The owners of a Rolls-Royce that has been rotting in a Sharjah parking lot for more than two years have said they are confident they will be able to get the car running again in the near future.
The owners of a Rolls-Royce that has been rotting in a Sharjah parking lot for more than two years have said they are confident they will be able to get the car running again in the near future.
Depak Nanjee, whose family jewellery company, Nanjee Parshotam, owns the vehicle, said the car had not been abandoned.
"Maybe next year we're going to drive it. Perhaps then my brother's son will get his driving licence and will be able to drive it," he said.
Nanjee said he and his two brothers had been approached by people who wanted to buy the British-built vehicle, but had rejected all advances.
"My brother is not ready to sell it. People have asked but we've said no.

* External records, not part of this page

Mg2CdZnTe4 (Amm2, No. 38) by HLE16 => calculated direct band gap 2.303 eV
Pb3Sn3SeS5 (Cm, No. 8), -0.75% isotropic strain within the (100) plane by r2SCANh => calculated direct band gap 1.286 eV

With r²SCAN+D3(BJ), we obtain for C₁₄H₂₂CuN₄ [P1̄] a largest local spin magnetic moment μ_spin of 0.614 Bohr magnetons.
Calculations on HgMgSe₃Zn [P6₃mc] (at 6 GPa) with DFT (PBEsol) yield a mh* (harmonic average over directions) of 0.298 m₀.
With DFT (PBEsol), we obtain for AlPd₂Sn [P2₁/c] a volume of 17.1 A^3/atom.
Calculations on Ir₃Mg₄Pd₃Ta₂ [P4/mmm] with r²SCAN+rVV10 yield a N(E) within ~0.4 eV of EF of 0.507 states/eV per atom.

According to PET-OMat-S (machine-learned potential), the (11-20) surface of CrZrCN in R3m (4.7 Å film) (remark: not the ground state) has a surface energy of 2.3 J/m².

{"compound": "indium arsenide (InAs)", "space_group": "P4/nmm", "experiment": "InAs (zinc blende, F-43m): highest zone-centre phonon = 217.3 cm⁻¹ (300 K, Raman)", "method": "vdW-DF-cx", "remark": "without LO-TO splitting", "top zone-centre optical mode [cm^-1]": 176}
{"compound": "MgBeSn2P2As2", "space_group": "P1", "method": "B3PW91", "average volume per atom [Å³ per atom]": 23.6}
{"compound": "VPd2Ag", "space_group": "P4/mmm", "method": "PET-OMat-S (machine-learned potential)", "frequency of the lowest Γ-point optical mode (negative values denote imaginary frequencies) [cm^-1]": 90.87}
{"compound": "CsKSbF6", "space_group": "P3m1", "method": "DFT-PBEsol", "K0 [GPa]": 21}
{"compound": "strontium aluminum niobate (Sr2AlNbO6)", "space_group": "Fm-3m", "system": "+4.5% [111] uniaxial strain", "method": "DFT-PBEsol", "average volume per atom [Å³ per atom]": 12.0}
{"compound": "ordered YTe0.5Se0.5", "space_group": "R3m", "system": "-0.75% [11-20] uniaxial strain", "method": "DFT (r2SCAN)", "near-Fermi-level density of states (DOS, window half-width ≈ 0.2 eV) [states/eV per atom]": 0.182, "E(ε) − E(0) [meV/atom]": 0.420, "uniaxial normal stress (compression negative) [GPa]": -0.670}
{"compound": "CaRhGa3", "space_group": "I4mm", "method": "DFT (r2SCAN)", "formation enthalpy [eV atom⁻¹]": -0.59}
{"compound": "Pb6S5Se", "space_group": "C2/m", "method": "optB88-vdW", "remark": "doubtful", "electron effective mass [m_e]": 0.15}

Computed values

Formula; Space group; Functional; Result
GaPt₇; Fm3̄m, No. 225; DFT (r2SCAN); "Pt 5d PDOS at E_F (states/eV/Pt atom) 1.32; Ga 4s PDOS at E_F (states/eV/Ga atom) 0.24; Ga 4p PDOS at E_F (states/eV/Ga atom) 0.077"
Pu2Al3Ge; R-3m; DFT (r2SCAN); "V_zz(Al) 1.96 ×10²¹ V/m²; aluminum electric field gradient (EFG) asymmetry parameter 0.62; Al NQCC (absolute value) 6.94 MHz; highest pure quadrupole resonance frequency of aluminum 1.96 MHz; V_zz(Ge) 5.52 ×10²¹ V/m²; germanium electric field gradient (EFG) asymmetry parameter 0.20"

Simulation summary

Rb2KAu3Bi2 [R-3m], neutral interstitial Bi, 32-atom host supercell by r²SCAN -> largest displacement magnitude among host-lattice atoms 1.158 Å
Y4BiTe3 [I4/mmm], (100)-oriented surface, 6.1 Å slab by MACE-MPA-0 (machine-learned potential) -> surface formation energy 0.28 J/m^2
Cu2ZrS3, As on the S site (next to 2 Cu and 2 Zr) in a sheet, 1-in-18 replacement by HSE (remark: doubtful) -> work function Φ 6.09 eV
FrRb3Te2 [P-4m2], P on the Te site, 1-in-8 replacement by r2SCAN+rVV10 -> total magnetic moment per cell 1 μB, largest on-site spin moment 0.779 μB
Rb2PdF6 [Fm-3m], (111)-oriented surface, 9.9 Å slab by HSE -> mean distance to the closest neighbouring atom 2.152 Å, extent of the slab's atomic coordinates along the surface normal 7.248 Å, minimum interatomic distance 1.900 Å
Nb2W2Mo3 [C2/m], (100)-oriented surface, 5.0 Å slab by GGA-PBEsol -> surface formation energy 3.37 J/m^2
HgGa2Po4 [I-42m], (101)-oriented surface, 11.0 Å slab by GGA-PBEsol -> surface formation energy 0.35 J/m^2
ScRuSi [P-62m] by PET-OMat-S (machine-learned potential) -> volume per atom 15.6 Å³/atom
CdZn5SSe5 [P3m1], neutral Zn-site vacancy (site 5 of 5), 36-atom host supercell, chemical potentials taken from the elemental phases by PET-OMat-S (machine-learned potential) -> E_f 3.11 eV
CaTi2Ir3 [P4/mmm], neutral interstitial Ca, 54-atom host supercell by GGA-PBEsol (remark: doubtful) -> D(E) averaged from about 0.4 eV below to about 0.4 eV above EF 0.553 states/eV per atom
MgLaSn2 [I-42m], Cd on the Mg site, 1-in-8 replacement by GGA-PBEsol -> energy of substitution 0.28 eV
TiTa2Ru5Al2 [P4/mmm] by HSE -> bulk modulus B0 245 GPa
Hf3Mn2Pd [P4/mmm], (110)-oriented surface, 6.7 Å slab by GGA-PBEsol -> net spin moment 0.39 μB/atom
Al4N2PAs [P3m1], (11-20)-oriented surface, 5.3 Å slab by GGA-PBEsol -> electron affinity (EA) 3.91 eV
V2ZnN [R-3m], neutral V-on-Zn antisite, 28-atom cell, from the pure elements by PET-OMat-S (machine-learned potential) -> E_f 0.03 eV
Nb6WZn [I4/mmm], Ga substituting for Zn, 1 in 4 by GGA-PBEsol -> energy of substitution -0.66 eV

"We don't drive it at the moment because we have a lot of other cars Porsche, Mercedes, Jaguar that are newer.
"I drove this car myself before and it was a good car but we don't like to drive it now."
He said the family bought the Rolls-Royce about a decade ago and left it in the parking lot between two and three years ago.
The car has a hubcap missing and only one windscreen wiper remains. Two of the white-rimmed tyres are going flat.
A wing mirror has been ripped off and the Dubai licence plate is "several years" out of date, according to police.
One of the few things that remains gleaming is the famous Spirit of Ecstasy mascot above the gigantic grille. But the flying lady looks painfully out of place on this heap of a car.
Frank Shaw, president of the Rolls-Royce Enthusiasts Club in England, said it was amazing how often the company's cars were just abandoned to their fate by owners who had had enough of them.
"You find them in the most amazing places. There was one Rolls-Royce that was used by Henry Royce himself, and that was found in a barn with a load of chickens it was a total wreck," he said.
Although he said he was "very sad" to hear what had happened to the car in Sharjah, Shaw said there was hope that it could survive.
"When they get abandoned, in a lot of cases it means somebody who would not normally be able to afford a Rolls-Royce gets the chance to own one. And sometimes after that they rebuild them," he told Gulf News from his home in Birmingham, England.
The car, which is thought to have been built about 20 years ago at the former Rolls-Royce production line in Crewe, England, has been left close to a roundabout near Sharjah's Central Market.